First light with the Astro-Physics Mach2GTO

I’ve been planning for more than a year now to get an observatory build going on some property my wife and I own. It’s not quite been started, but will very soon now. In prep for what will be a 12 x 16 foot dual pier observatory with roll off roof, I got another premium mount. I plan on using my 10Micron GM1000, and the AP Mach 2 in the observatory. One will run the EdgeHD 11 telescope, and I’m toying with the Epsilon as the second telescope. This leaves me my smaller scopes to run on the Rainbow Astro mount in the back yard and when traveling.

The Mach 2 arrived about 4 weeks ago, and my first light actually had a hardware issue with the DEC encoder that couldn’t be fixed by myself, so it had to make a quick trip back to AP for a repair, and return. It’s back and working great.

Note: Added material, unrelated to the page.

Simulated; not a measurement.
{"formula": "ZnMnInS4", "space_group": "Imma", "property": "lattice thermal conductivity", "of": {"temperature_K": 600}, "method": {"name": "the phonons' Boltzmann equation with three-phonon, four-phonon and isotope scattering but none by electrons or spins, and wave-like tunnelling between branches, on forces from r²SCAN", "program": "The DFT code, phono3py 4.13 and FourPhonon 1.3, with our own scripts for the force constants", "known_error": "In our test on six metals, against the lattice's part in published calculations that have the electrons' scattering, three came within 15% and three were about 2 to 4 times too high, and four carbides and nitrides that we checked for their high values were 4 to 9 times too high."}, "notes": ["The crystal is taken as perfectly ordered, and any mixing of its elements on one kind of site, as in a solid solution, would usually lower the conductivity, and greatly if their masses differ widely.", "The conductivity is a mean over directions, for the perfect lattice as it is at 0 K, whether or not that survives to this temperature.", "The force constants were fitted to the forces in 100 randomly displaced supercells, without the long-range forces of Born charges, which need a gap.", "The forces are those of the ferromagnetic state that was calculated, at 0 K. Heat that the spins carry is left out, and so is their scattering of phonons. That scattering would lower the lattice's part, above all where the spins are disordered.", "In r²SCAN the crystal has no gap, or one of under 0.1 eV. Heat that electrons carry, which is most of a good metal's, is left out, and so is their scattering of phonons. In our test, InAs, InSb and black phosphorus, whose calculated gaps are under 0.1 eV, came within 13% of their measured conductivities. Cu, TiC and θ-TaN came within 15% of the lattice's part in published calculations that have that scattering, but W was 4 times as high. Al was about 2 to 3.5 times as high as published even without it. TiN, HfN, TaC and NbC, which were checked for their high values, were 4 to 9 times as high as published lattice parts.", "The strongest bonds set the cubic forces' share, which says little of a loosely held atom.", "The carriers' medians are weighted by the heat that each mode carries, and that of the free path needn't be the product of the other two. These medians follow whichever modes still carry the heat, so more scattering can raise them.", "Branches are counted from the lowest at each wavevector.", "The phonons' mesh has 630 wavevectors, and a listed mode's share of the heat is that of all its equivalent wavevectors together. The modes nearest Γ also stand for the longer waves that the mesh misses, so their shares, and those of the lowest frequencies, depend on the mesh.", "Tunnelling between branches is in the conductivity, and is left out of the shares of the heat and of the medians.", "An element's sites are numbered in the order in which the structure lists them.", "The heat capacity and the diffusivity too are the vibrations' alone.", "The supercells' electrons are smeared by 0.2 eV, which weakens any anomaly that comes from the Fermi surface.", "Wavevectors q are in the reciprocal axes of the conventional cell.", "The remaining notes are on the crystal's structure and ground state.", "Without a U, r²SCAN can turn an insulating sulfide or selenide with moments into a metal, as r²SCAN did GaV₄S₈ in our tests, though most such metals had no gap in HSE06 either.", "r²SCAN can give a metal moments that are too large, or that the real one lacks, and can choose the wrong order."], "caution": "Some of these results are doubtful; see the notes after them.", "structure": {"cell": {"a": 7.364, "b": 7.462, "c": 10.196}, "sites": [["Zn", "4e", 0, 0.25, 0.626], ["Mn", "4c", 0.25, 0.25, 0.25], ["In", "4a", 0, 0, 0], ["S", "8h", 0, 0.0193, 0.2535], ["S", "8i", 0.2449, 0.25, 0.0135]], "relaxed_in": "r²SCAN", "starting_structure": "a calculated one from the Alexandria database"}, "values": {"conductivity_W_per_m_K": 2.4, "conductivity_by_axis_W_per_m_K": {"a": 2.5, "b": 2.4, "c": 2.3}, "isotopically_pure_conductivity_W_per_m_K": 2.4, "conductivity_in_100_nm_grains_W_per_m_K": 1.7, "conductivity_by_axis_within_one_100_nm_grain_W_per_m_K": {"a": 1.7, "b": 1.7, "c": 1.6}, "frequency_below_which_heat_is_carried_in_100_nm_grains_cm-1": {"50%": 51, "90%": 161}, "percent_of_heat_by_the_lowest_three_branches_in_100_nm_grains": 67, "lattice_thermal_diffusivity_mm2_per_s": 1.2, "isochoric_heat_capacity_MJ_per_m3_K": 2.02, "heat_carriers": {"median_free_path_nm": 34, "median_speed_km_per_s": 2.9, "median_lifetime_ps": 11, "percent_of_heat_capacity_that_carries_half_the_heat": 0.35}, "frequency_below_which_heat_is_carried_cm-1": {"50%": 39, "90%": 129}, "percent_of_heat_by_frequency_cm-1": {"0 to 20": 6, "20 to 40": 45, "40 to 60": 24, "60 to 80": 9, "80 to 100": 3, "100 to 120": 2, "120 to 140": 3, "140 to 160": 2, "160 to 180": 2, "over 180": 4}, "percent_of_heat_by_branch": {"1": 19, "2": 40, "3": 19, "4": 3, "5": 4, "6": 1, "7 to 42": 15}, "modes_that_carry_the_most_heat": [{"branch": 2, "at": "q = (0, 1/7, 0)", "equivalent_wavevectors": 2, "frequency_cm-1": 21, "speed_km_per_s": 3.1, "lifetime_ps": 100, "percent_of_heat": 4.8}, {"branch": 2, "at": "q = (1/9, 0, 0)", "equivalent_wavevectors": 2, "frequency_cm-1": 16, "speed_km_per_s": 3.1, "lifetime_ps": 140, "percent_of_heat": 4.4}, {"branch": 2, "at": "q = (1/9, 1/7, 0)", "equivalent_wavevectors": 4, "frequency_cm-1": 25, "speed_km_per_s": 3.0, "lifetime_ps": 60, "percent_of_heat": 3.9}, {"branch": 3, "at": "q = (1/9, 0, 0)", "equivalent_wavevectors": 2, "frequency_cm-1": 27, "speed_km_per_s": 5.2, "lifetime_ps": 42, "percent_of_heat": 3.7}, {"branch": 2, "at": "q = (0, 0, 1/5)", "equivalent_wavevectors": 2, "frequency_cm-1": 20, "speed_km_per_s": 3.0, "lifetime_ps": 81, "percent_of_heat": 3.5}, {"branch": 3, "at": "q = (1/9, 0, 1/5)", "equivalent_wavevectors": 4, "frequency_cm-1": 45, "speed_km_per_s": 5.2, "lifetime_ps": 17, "percent_of_heat": 3.5}, {"branch": 2, "at": "q = (1/9, 1/7, 1/5)", "equivalent_wavevectors": 8, "frequency_cm-1": 32, "speed_km_per_s": 3.0, "lifetime_ps": 28, "percent_of_heat": 3.4}, {"branch": 3, "at": "q = (0, 1/7, 0)", "equivalent_wavevectors": 2, "frequency_cm-1": 35, "speed_km_per_s": 5.4, "lifetime_ps": 20, "percent_of_heat": 2.7}], "heat_capacity_weighted_anharmonic_linewidth_percent_of_frequency": 6.2, "cubic_forces_at_classical_thermal_displacements_percent_of_harmonic": 28, "four_phonon_percent_of_heat_carrying_phonons_scattering": 14, "tunnelling_percent_of_conductivity": 15}, "ground_state": {"method": "r²SCAN", "program": "dft", "energy_above_hull_meV_per_atom": 51, "magnetic_order": "ferromagnetic"}, "notes_on_the_results": {"notes": ["The conductivity would be 15% higher without four-phonon scattering, and unchanged in the relaxation-time approximation.", "Our own correction for the longest sound waves, which phono3py's mesh samples poorly, gives 15% of the conductivity.", "The grains' walls are taken to scatter every phonon. The conductivity in grains includes 0.36 W/(m K) of tunnelling, which was calculated again with the walls' scattering added to the modes' widths. The values by axis within one grain include tunnelling.", "Tunnelling isn't calculated again for the mean values without four-phonon scattering and with one isotope of each element, but is held at 0.36 W/(m K).", "By the fitted force constants, the lowest optical mode at Γ is 60 cm⁻¹, moving the atoms mostly along a, with 78% of its kinetic energy on In and 15% on S (12% on S2); and the lowest mode of the waves that double the cell, at q = (1/2, 0, 1/2), is 43 cm⁻¹, moving the atoms mostly along b, with 62% of its kinetic energy on In and 25% on S (17% on S2). A mode can be low because its atoms are heavy, so these shares needn't show which atom is held most loosely.", "At 600 K its phonons are strongly damped. Heat then also shifts their frequencies, which is left out, and can change the value by a third or more.", "A separate calculation of its harmonic spectrum, by frozen waves, found no imaginary mode at its own wavevectors."]}, "run_times": {"this_property": ["Drawing of randomly displaced supercells: 2 s on 4 vCPUs (AMD EPYC).", "r²SCAN single point, 104 runs (spin-polarised): from 37 s (56 atoms, 16 k-points) to 4.9 min (70 atoms, 24 k-points) on 16 vCPUs (Intel Xeon), summing to 2.7 h.", "phono3py and FourPhonon, phonon Boltzmann transport with three-phonon scattering and randomly sampled four-phonon processes, after a fit of force constants to given forces (14 atoms, 630 three-phonon q-points): 4.9 min on 16 vCPUs (Intel Xeon).", "Together these used 44 vCPU-hours."]}}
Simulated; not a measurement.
{"formula": "Sr(SCN)2", "space_group": "C2/c", "property": "Seebeck coefficient against doping and temperature", "of": {"carriers": "holes"}, "method": {"name": "Boltzmann equation at a constant relaxation time, on r²SCAN's bands with spin–orbit coupling", "program": "The DFT code and BoltzTraP2 26.3.1", "known_error": "In our only tests with gaps over 1 eV in r²SCAN, on three oxides and TiCoSb, whose gaps reach 2.2 eV, it fell short of all 14 measured coefficients, typically by a third."}, "notes": ["BoltzTraP2 interpolated the bands from 329 k-points that symmetry leaves distinct, and misses further points near the edges by about 2 meV.", "Each mass is that of one parabolic band with as many holes and the same conductivity or Seebeck coefficient.", "The values without an axis are for grains of all orientations side by side. In so low a symmetry the axes are the conductivity's principal ones, which are found anew at each doping and temperature.", "While one sign of carrier conducts, the coefficient depends on how the relaxation time changes with energy, and not on its length. The second set of values has scattering in proportion to the density of states, which in doped crystals missed measurements by more, nearly always falling short, and sometimes had the wrong sign.", "Doping only moves the Fermi level in the static crystal's bands, which is crude at 10²¹ per cm³. Phonon drag and polarons are left out, and whether the crystal can be so doped or so heated isn't calculated.", "The remaining notes are on the crystal's structure and ground state.", "The gap in r²SCAN is typically 20 to 30% too narrow, by our tests."], "caution": "Some of these results are doubtful; see the notes after them.", "values": {"net_doping_per_cm3": [1e+18, 1e+19, 1e+20, 1e+21], "seebeck_coefficient_microvolt_per_K": {"300 K": [668, 470, 273, 95], "600 K": [745, 547, 350, 159], "900 K": [792, 594, 396, 202]}, "seebeck_coefficient_with_scattering_by_density_of_states_microvolt_per_K": {"300 K": [623, 425, 228, 46], "600 K": [697, 499, 301, 110], "900 K": [747, 549, 351, 157]}, "seebeck_coefficient_by_axis_microvolt_per_K": {"best conducting": {"300 K": [671, 472, 276, 98], "600 K": [745, 547, 349, 157], "900 K": [784, 586, 388, 191]}, "second": {"300 K": [660, 462, 265, 83], "600 K": [736, 538, 340, 151], "900 K": [794, 596, 398, 208]}, "third": {"300 K": [701, 502, 307, 142], "600 K": [808, 610, 413, 225], "900 K": [851, 653, 455, 259]}}, "conductivity_over_relaxation_time_1e18_per_ohm_m_s": {"300 K": [0.014, 0.14, 1.3, 11], "600 K": [0.009, 0.09, 0.88, 7.5], "900 K": [0.0063, 0.063, 0.62, 5.5]}, "conductivity_over_relaxation_time_by_axis_1e18_per_ohm_m_s": {"best conducting": {"300 K": [0.024, 0.24, 2.4, 19], "600 K": [0.016, 0.16, 1.6, 14], "900 K": [0.011, 0.11, 1.1, 9.8]}, "second": {"300 K": [0.015, 0.15, 1.5, 11], "600 K": [0.0092, 0.092, 0.9, 7.3], "900 K": [0.0063, 0.063, 0.62, 5.4]}, "third": {"300 K": [0.0015, 0.015, 0.15, 1.4], "600 K": [0.0015, 0.015, 0.15, 1.4], "900 K": [0.0014, 0.014, 0.14, 1.3]}}, "fermi_level_below_the_valence_band_top_eV": {"300 K": [-0.14, -0.08, -0.02, 0.07], "600 K": [-0.35, -0.23, -0.11, 0.03], "900 K": [-0.58, -0.4, -0.22, -0.03]}, "conductivity_mass_in_electron_masses": {"300 K": [2.1, 2.1, 2.1, 2.7], "600 K": [3.1, 3.1, 3.2, 3.8], "900 K": [4.5, 4.5, 4.6, 5.1]}, "seebeck_mass_in_electron_masses": {"300 K": [3.9, 3.9, 3.8, 3.4], "600 K": [3.5, 3.5, 3.5, 3.3], "900 K": [3.4, 3.4, 3.4, 3.3]}, "highest_power_factor_over_relaxation_time_1e10_W_per_m_K2_s": {"300 K": 13, "600 K": 19, "900 K": 22}, "doping_at_that_power_factor_per_cm3": {"300 K": 3e+20, "600 K": 7e+20, "900 K": 1e+21}, "seebeck_coefficient_at_that_power_factor_microvolt_per_K": {"300 K": 172, "600 K": 183, "900 K": 202}, "gap_of_these_bands_eV": 4.24}, "structure": {"cell": {"a": 10.012, "b": 6.613, "c": 8.127, "beta": 90.42}, "sites": [["Sr", "4e", 0, 0.095, 0.25], ["C", "8f", 0.1182, 0.3594, 0.8957], ["N", "8f", 0.0592, 0.2187, 0.9467], ["S", "8f", 0.2012, 0.4502, 0.3228]], "relaxed_in": "r²SCAN", "starting_structure": "a measured one from the Crystallography Open Database"}, "ground_state": {"method": "r²SCAN", "program": "dft", "energy_above_hull_meV_per_atom": 144, "magnetic_order": "none"}, "notes_on_the_results": {"notes": ["The bands have a gap of 4.24 eV, against a gap of 4.24 eV without spin–orbit coupling.", "Within 0.3 eV of their top, the valence bands have maxima at the zone-boundary point k = (1, 0, 0) (one valley) and at a point near k = (0.72, 0.22, −0.38) (4 valleys, 0.28 eV lower). Here k is in the reciprocal axes of the conventional cell. Valleys with a barrier of under 15 meV between them count as one.", "The highest power factor is sought among the dopings of 10¹⁷ to 10²¹ per cm³ that give the coefficient the carriers' own sign, and leave the Fermi level within 0.5 eV of the gap. At 900 K it is still rising at one of those limits."]}, "run_times": {"this_property": ["r²SCAN+SOC single point with band energies, 3 runs (14 atoms, 45 k-points): from 15 s (bands at 31 k-points) to 61 s (bands at 288 k-points) on 16 vCPUs (AMD EPYC), summing to 96 s.", "BoltzTraP2, band interpolation and Boltzmann transport (14 atoms, 15 bands, 329 irreducible k-points): 5 s on 4 vCPUs (AMD EPYC).", "BoltzTraP2, band interpolation and search for valleys (14 atoms, 15 bands, 329 irreducible k-points): 3 s on 4 vCPUs (AMD EPYC).", "Together these used 26 vCPU-minutes."]}}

I ran a 3 point polar alignment with NINA, which got me to 1° of polar error. I probably could have tweaked it a little bit better, but thought that was good enough. Without any model, the guiding is pretty spectacular as you can see in the graph above.

I have a lot of thoughts on the AP Mach 2 and how it compares to the 10Micron mount. The service experience, the hardware, the software. There are major differences in these two mounts, and they both have problems, and both have excellent points as well. After a few more imaging sessions I’m going to write up a pretty detailed comparison on the two mounts. (I finally got the time to write about both here.)

First target with the setup is M33.

M33, 85 300s frames with the ASI2600MC-Pro camera.